[Pitch Revision #4] Add Collection Operations on Noncontiguous Elements

Hi all, a few years ago @nnnnnnnn proposed new additions to the standard library to describe collection operations over noncontiguous elements with a new type named RangeSet. While the final revision of the API design was approved, its implementation was reverted before release. I'd like to re-pitch this idea for inclusion in the standard library with a few modifications to the API surface to tweak a few issues and modernize the API. In particular, I'd like to highlight the following changes from the previously approved proposal:

  1. The subranges(where:)/subranges(of:) APIs were renamed to indices(where:)/indices(of:) to avoid conflicting with recently introduced APIs related to the string processing module
  2. I've added some missing conformances to Equatable/Hashable/Sendable where appropriate
  3. I've removed DiscontiguousSlice's MutableCollection conformance since this API is slightly misleading as it did not guarantee an in-place mutation and it is also hard to use and implement with predictable behavior. Rather than leading developers down the wrong path, I've chosen to remove the conformance.

Take a look below and let me know if you have any comments on the revived proposal!


Add Collection Operations on Noncontiguous Elements

Introduction

We can use a Range<Index> to refer to a group of consecutive positions in a collection, but the standard library doesn't currently provide a way to refer to discontiguous positions in an arbitrary collection. I propose the addition of a RangeSet type that can represent any number of positions, along with collection algorithms that operate on those positions.

Motivation

There are varied uses for tracking multiple elements in a collection, such as maintaining the selection in a list of items, or refining a filter or search result set after getting more input from a user.

The Foundation data type most suited for this purpose, IndexSet, uses integers only, which limits its usefulness to arrays and other random-access collection types. The standard library is missing a collection that can efficiently store ranges of indices, and is missing the operations that you might want to perform with such a collection.

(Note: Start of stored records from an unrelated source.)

Within r2SCAN, ScHfRuCu [F-43m] is found to have a density of 9.638 g/cm^3, a mean NN distance of 2.790 Å, an a-axis lattice constant of 6.443 Å and a ⟨d⟩ from the Cu site to its 8 NNs of 2.790 Å.
tetragonal RbF$_{2}$ [I4/mmm] (+1% uniaxial strain along [100]) was studied in SevenNet-l3i5 (machine-learned potential), where its strain-induced change in total energy equals 0.198 meV atom⁻¹ and its σ (uniaxial, tension positive) equals 0.316 GPa.
tetragonal Au$_{2}$TiHf [P4mm] was studied in TPSS, where its average DOS within approximately ±0.2 eV of the Fermi level equals 0.516 states/eV per atom and its Fermi velocity averaged over the Fermi surface equals 4.366 10⁵ m/s.
o-HfO$_{2}$ [Pca2$_{1}$] (+2% biaxial strain in the (100) plane) was studied in HSE06, where its calculated E$_{g}$^dir equals 6.187 eV. Experiment gives unstrained HfO2 (monoclinic, P21/c) a smallest direct gap of 5.61 eV (powder, 300 K, diffuse reflectance).
Within HSE06, monoclinic CrY$_{2}$N$_{3}$ [C2/m] is found to have a largest atomic spin magnetic moment of 2.940 Bohr magnetons.
Na2CdZn3AlGaO8 [P1] was studied in HSE06 (remark: doubtful), where its hole effective mass (harmonic mean over directions) equals 1.248 mₑ.
Within rVV10, trigonal Zr$_{3}$S$_{4}$Te$_{2}$ [P3m1] (remark: without LO-TO splitting) is found to have a highest-frequency Γ mode without LO–TO splitting of 309 cm-1.
Within r2SCAN, trigonal Mo$_{4}$W$_{3}$Ta$_{2}$ [P$\bar{3}$m1] (remark: doubtful) is found to have an average DOS within approximately ±0.2 eV of the Fermi level of 0.361 states/eV per atom.
Within MACE-MPA-0 (machine-learned potential), EuGe2-type BaSi$_{2}$ (-2.4% uniaxial strain along [11-20], other dimensions held) is found to have a strain-induced change in total energy of 4.011 meV atom⁻¹ and a σ (uniaxial, tension positive) of -2.205 GPa.
tetragonal scheelite VBiO$_{4}$ [I4$_{1}$/a] (+1.5% biaxial strain in the (110) plane) was studied in r2SCAN, where its min. optical phonon freq. at Γ (imag. as negative) equals 31.97 cm-1, its mean electronic dielectric constant ε$_{∞}$ equals 6.295 and its mean long-wavelength refractive index equals 2.509. Measurements on unstrained VBiO4 (phase not stated) find a refractive index of 2.45 (at 670 nm, mean index).
orthorhombic SnSr$_{2}$O$_{4}$ [Cmce] (-3% biaxial strain in the (100) plane, other dimensions held) was studied in r2SCAN+D3(BJ), where its calculated band gap equals 4.34 eV. In the lab, unstrained SnSr2O4 (Cmce) shows an optical gap of 4.6 eV (roughly, at an unstated temperature, by optical absorption).
Within r2SCAN-L, tetragonal AcAgPH [P4/nmm] (+2.4% shear strain between [100] and [001]) is found to have a calculated E$_{g}$^dir of 0.405 eV.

These operations themselves can be challenging to implement correctly, and have performance traps as well — see WWDC 2018's Embracing Algorithms talk for a demonstration.

Proposed solution

This proposal adds a RangeSet type for representing multiple, noncontiguous ranges, as well as a variety of collection operations for creating and working with range sets.

var numbers = Array(1...15)

// Find the indices of all the even numbers
let indicesOfEvens = numbers.indices(where: { $0.isMultiple(of: 2) })

// Perform an operation with just the even numbers
let sumOfEvens = numbers[indicesOfEvens].reduce(0, +)
// sumOfEvens == 56

// You can gather the even numbers at the beginning
let rangeOfEvens = numbers.moveSubranges(indicesOfEvens, to: numbers.startIndex)
// numbers == [2, 4, 6, 8, 10, 12, 14, 1, 3, 5, 7, 9, 11, 13, 15]
// numbers[rangeOfEvens] == [2, 4, 6, 8, 10, 12, 14]

I've posted the full proposal including the detailed design and additional sections as a gist here.

14 Likes

I've updated the gist to have a link to the current proposed implementation of this pitch - I'll update that PR as I finalize the optimizations for the implementations while I complete benchmarking of the implementation.

1 Like

If RangeSet is not a set of ranges, it's misnamed. Don't describe its implementation detail; describe the abstraction it presents to the user.

5 Likes

The range-iness of RangeSet isn’t just an implementation detail, it’s a core part of the API and the semantics of the type. When building up a range set, you add and subtract ranges of values rather than individual elements, and the way those ranges are merged and maintained is visible through the type’s interface.

In the time since this proposal was accepted for previewing, members of the Swift community have had a chance to use RangeSet for a variety of purposes, such as:

  • non-contiguous selections in a collection (as prominently covered in the proposal), representing UI selections and other uses
  • ranges of initialized memory within a larger block, when implementing a simple slab allocator
  • ranges of times that a resource is available

Each of those uses is distinct from what you would use a regular Set for, and relies on the particular range-based behavior of RangeSet.

7 Likes

Sounds like you have the right name then.

4 Likes

Thanks for providing this missing feature.

I suppose that RangeSet should provide documentation with meaningful examples and area of usage. Even in this pitch it is compared to IndexSet.
The IndexSet can be represented by OrderedSet / SortedSet for representing a Set of individual elements. So it should be clear what is the difference between any kind of _Set<Index> and RangeSet.